WHAT THE TASK REQUIRES: From the forum thread message on reviewing MPI_Dims_create, list the three labels for which a time in seconds is given, each together with its time.

PAGE EXCERPT:
•••••
Re: [OMPI devel] Reviewing MPI_Dims_create

2014-02-11 Thread Christoph Niethammer
Hello,

Minor update as a little bug and an unused variable were left over in the patch.
I'll commit this + the parameter check change later.

Anybody volunteering for review of a cmr for 1.7.5. :)

Ah and some restults for MPI_Dims_create(100, 3, {})

original: 8.110628 sec
optimized-primes: 0.048702 sec
optimized-factorization: 0.13 sec

Regards
Christoph

--

Christoph Niethammer
High Performance Computing Center Stuttgart (HLRS)
Nobelstrasse 19
70569 Stuttgart

Tel: ++49(0)711-685-87203
email: nietham...@hlrs.de
http://www.hlrs.de/people/niethammer




- Ursprüngliche Mail -
Von: "Andreas Schäfer"
•••••
DATA LISTING:
Simulation summary

| Formula | Space group | Case | observed | Functional | Result |
|---|---|---|---|---|---|
| orthorhombic TiNiSi2 | Pmn21 | (100) surface, slab thickness = 3.8 Å | - | DFT (LDA) | electron work function 4.69 eV |
| orthorhombic Hf2GeN4 | Imma | - | - | BLYP | computed VBM–CBM gap 1.02 eV |
| orthorhombic AgCuAs2S2 | Pmn21 | (100) surface, slab thickness = 5.8 Å | - | DFT (PBE) | average nearest-neighbour interatomic distance 2.271 Å; film thickness (nucleus to nucleus) 4.344 Å; shortest interatomic contact 2.187 Å |
| hexagonal ZrN | P63/mmc | (10-10) surface, slab thickness = 8.2 Å | - | optB86b-vdW | average DOS within approximately ±0.2 eV of the Fermi level 0.383 states/eV per atom |
| orthorhombic KLiTa2O6 | Pmm2 | - | - | SevenNet-l3i5 (machine-learned potential) | cell volume per atom 13.0 Å3/atom |
| rhombohedral AlBN2 | R3m | v_N⁰ (next to 1 Al and 3 B), periodic cell with 28 atoms | - | DFT (r2SCAN) | average outward displacement of the defect's nearest neighbors 0.113 Å; largest atomic shift in the host crystal 0.381 Å |
| rhombohedral Zr3Si3N8 | R3 | - | - | DFT (PBEsol) | formation enthalpy -1.25 eV per atom |
| orthorhombic Hf2TaGe4Si2 | C222 | - | - | DFT (PBEsol) | cell volume per atom 16.3 Å3/atom |
| WZ GaAs | - | (10-10) surface, slab thickness = 14.1 Å | GaAs (F-43m): ionisation energy 5.4 eV (clean surface prepared in UHV, approximate) | DFT (PBE) | VBM depth below vacuum 4.89 eV |
| orthorhombic ZrTiSi4 | F222 | (110) surface, slab thickness = 8.6 Å | - | DFT (PBE) | specific surface energy 1.98 J m⁻² |
| In3NP2 | P3m1 | (11-20) surface, 7.9 Å film | - | DFT (PBEsol) | conduction band minimum below the vacuum level 4.51 eV |
| triclinic SiO2 | P1 | - | SiO2 (phase not stated): band gap 9.0 eV (indirect) | DFT (LDA) | computed widest band gap in the vicinity of the Fermi level 6.537 eV; computed ε(lowest unoccupied) − ε(highest occupied) 6.537 eV |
•••••
REPLY:
- original: 8.110628 sec
- optimized-primes: 0.048702 sec
- optimized-factorization: 0.13 sec